__EXERCISE 1__
Using the text on the international board of education, give short answers to these questions:
(a) From whom will every child learn the catechism?
(b) Whom shall the members of the board officially represent?
(c) To what shall the authority of the board be equal?
__EXERCISE 2__
Does each statement below agree with the text on the international board of education? Reply yes or no for each, and quote the deciding words of the text exactly.
(a) Children of different creeds will be kept apart from one another.
(b) The board shall be made up of representatives of all the boards of education in the world.
(c) The board will receive material support from the respective Governments.

You must say to the sensible patriots: International education approves
of patriotic as of a natural inclination; only the new education intends
to make a window in every fatherland so that the child may see its
neighbours and stretch its hand to greet them.

And you must say to the sensible priests: The international board of
education will let every child go to its own church and learn the
catechism from its own parish priest; but it will be brought in touch
with the children of different creeds, and it will pray with them upon
the general ground of all the creeds.


THE INTERNATIONAL BOARD OF EDUCATION.

1. It shall consist of the representatives of all the boards of
education in the world.

2. The members of the board shall officially represent their own
country.

3. The board will be supported materially by the respective Governments,
and it will dispose of a great fortune from private legacies. For all
the philanthropists and peacemakers and peace wishers will support such
an institution rather than any other in the world.

4. The authority of this board shall be equal to the authority of an
international political congress.

__DATA SEGMENT__
TaNbAg2Te6 (R3m), at 300 K | ML-DFT-r2SCAN | median group velocity v_g of the heat carriers 1.5 km/s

__TASK RESULT 1__
(a) Its own parish priest.
(b) Their own country.
(c) The authority of an international political congress.

__TASK RESULT 2__
(a) No: "it will be brought in touch with the children of different creeds"
(b) Yes: "It shall consist of the representatives of all the boards of education in the world."
(c) Yes: "The board will be supported materially by the respective Governments"